PASSAGE Start Marker
The Home Selling Process: What to Expect Start to Finish

Tim Lucas
Military VA Loan editor

edku0017e5x300 squareby Ed Kunkel, Realtor© and military Veteran

First, what’s next for you? Why do you want to sell your wonderful home?  This home has sentimental value for you, are you sure you are ready for the next move and where are you moving to?  The biggest challenge many home owners face is the reality of what the market will bear.  Sometimes this is great news, and often times it’s painful for agents like me to present.  If you are fortunate to have proceeds, what will you do with it?  Will you be reinvesting money in a follow on purchase of a new home, or should you seek the advice of a financial planner?

Choose your agent

Go local!  Find an agent that you can relate to, and can relate to you.  Lots of emotions, fears and concerns pop up with the prospect of selling a home that has sentimental value.  The agent should ‘get you’, so to speak.  They should internalize your concerns and make them their own.  The agent should be resourceful, and be able to illustrate a sales plan.  Anyone can put a home on MLS and plop a sign in your front yard, look for an agent that will do more than that and go the extra mile for you.

How old is your home?

If your home is more than 10 years old, have it inspected by a licensed home inspector that commonly does inspections for home buyers.  This will give you more insight as to what is going to be concerning for a potential buyer when they do it.  You should repair the big ticket items that pop up as applicable, and leave some small issues alone for the buyer’s inspector to find.

Your home needs to scream, “Pick Me!”

Curb appeal begins with landscaping.  Kill the moss and dandelions, and lay down fresh bark.  Trim all plant foliage away from the home by at least 1 foot.  Ask your neighbors and friends, does your home look appealing from the roadway?  Clean, depersonalize and stage your home.  Hire a professional stager to help you do this.

Put the home on the market

Tell your agent you want the home to be active on a Friday, and price it to sell!  Do not be home during showings, even if you have the best of intentions and feel it necessary to do so.  Let the buyers discern on their own, even if you believe they and their agent might miss something.   Encourage office tours, open houses, brokers opens, etc.  The more, the merrier.

Receive an offer

Never scoff at or give up on an offer, no matter what it looks like.  Offer your buyer a counteroffer if you don’t like their offer.  If anyone has to quit, let it be the buyer.  Do your best to find common ground and mutual acceptance.  If you dare say “We can always put it on the market next year and try again.”  Take the time to add up what that would cost you to put it in perspective.
PASSAGE End Marker
DIRECTIONS:
According to the passage on selling a home, on which day of the week should you tell your agent you want the home to be active on the market?
SUPPLIED INFORMATION Start Marker
Crystal record: LuGeS (P4/nmm)

LuGeS was derived from YGeS (P4/nmm) by replacing Y by Lu.

Method
PBEsol: plane-wave DFT (our DFT code), gave the structure
HSE06: hybrid DFT (our DFT code), relaxed for itself
MACE-MPA-0: machine-learned potential, relaxed for itself
r2SCAN: meta-GGA DFT (our DFT code), relaxed for itself

Computing times, on virtual CPUs of a shared Intel Xeon server
Method | k-points | One run
PBEsol (our DFT code) | 9×9×4 | 50 s on 1 CPU
r2SCAN (our DFT code) | 9×9×4 | 31 s on 1 CPU
HSEsol (VASP) | 5×5×2 | not given
HSE06 (our DFT code) | 7×7×3 | 3.8 min on 2 CPUs
MACE-MPA-0 | n/a | under 1 s on 1 CPU
One run is the wall time to compute the 6-atom cell from scratch, at fixed geometry with those k-points, plus any analysis of its bands, orbitals and charges, which differs between methods.

The formation energy's elemental references include the S8 molecule. HSE06 tends to make a metal's bands too wide and its moments too large, so a GGA is often nearer to measurement. The density of states is a broadened average over interpolated bands, and can be 20% or more from the value at the Fermi level itself.

Properties
Formation energy (eV/atom): PBEsol gives −1.355, HSE06 gives −1.392, MACE-MPA-0 gives −1.293, r2SCAN gives −1.450
Volume per atom (Å³): PBEsol gives 19.04, HSE06 gives 19.86, MACE-MPA-0 gives 19.36, r2SCAN gives 19.68
Bulk modulus (GPa): PBEsol gives 92, MACE-MPA-0 gives 91, r2SCAN gives 91
Density of states at E_F (states/eV per atom): PBEsol gives 0.30, HSE06 gives 0.25, r2SCAN gives 0.29
Shear modulus (GPa): PBEsol gives 61, MACE-MPA-0 gives 55, r2SCAN gives 61
Debye temperature from elasticity (K): PBEsol gives 339, MACE-MPA-0 gives 323, r2SCAN gives 339

It has no band gap in PBEsol, and the states at the Fermi level are mainly Ge p and Lu d. It has none in HSE06 either.

Stability
At 0 K, PBEsol finds no imaginary vibration at the zone centre, though HSE06 finds it unstable, with imaginary vibration at the zone centre (down to 60i cm⁻¹).

Structure
The crystal is tetragonal (P4/nmm). Its primitive cell in POSCAR format:
LuGeS
1.0
3.6697 0 0
0 3.6697 0
0 0 8.485
S Ge Lu
2 2 2
Direct
0.5 0 0.6218
0 0.5 0.3782
0 0 0
0.5 0.5 0
0.5 0 0.2959
0 0.5 0.7041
SUPPLIED INFORMATION End Marker
FINAL ANSWER:
Friday